Core Objectives: Curbing Informality and Enhancing Legal Certainty
The new legislative package, developed with stakeholder input, aims to make Turkey’s tax system more equitable and effective. The proposal focuses on tightening tax exemption practices, ensuring legal clarity, and reinforcing compliance mechanisms—especially in sectors prone to informal transactions.
A key focus is limiting open-ended tax incentives and setting clear rules for corporate tax discounts tied to investment incentives.
Investment Incentive Periods to Be Capped at 10 Years
Under current rules, companies benefiting from investment incentive certificates can apply discounted corporate tax rates to earnings indefinitely. The new proposal introduces a 10-year cap on the use of these incentives for newly issued certificates.
Key changes include:
-
A 60% corporate tax discount across all investment types.
-
A maximum 50% investment contribution rate.
-
Project-based investments will remain exempt from these restrictions.
Limits on R&D Tax Exemptions to Prevent Abuse
To prevent misuse of high-salary exemptions, the bill proposes a new upper limit for income and stamp tax exemptions granted to R&D, design, and support personnel.
In technology development zones, R&D centers, and research infrastructures, exemptions will now be capped at 40 times the gross minimum wage.
Authorities noted that while these exemptions were meant to encourage innovation, they have been disproportionately exploited by a small number of high-paid personnel, undermining fairness in the incentive system.

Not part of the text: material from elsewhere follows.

# Properties predicted by machine learning for real and hypothetical materials

Formula; Theory; Remark; Gravimetric density [g/cm^3]
amorphous Zr84Ba16 oxide; ML-r²SCAN+rVV10; a learned potential made the glass; 5.4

The reform aims to redistribute these tax benefits more evenly across companies genuinely engaged in R&D and innovation ecosystems.
E-Yoklama Simplified: No More Third-Party Signatures Needed
Changes are also planned for the Electronic Inspection System (Elektronik Yoklama Sistemi). If inspection reports include geolocation data and photographs, the presence or signature of a business owner or local officials like muhtars or police will no longer be mandatory during on-site verifications.
This adjustment is intended to streamline inspections and prevent unnecessary procedural delays.
Summary
The new tax reform package focuses on curbing tax abuses, streamlining incentives, and promoting fiscal fairness without introducing new tax burdens on the public. If enacted, it will significantly reshape investment incentives and R&D tax practices, while modernizing digital oversight tools.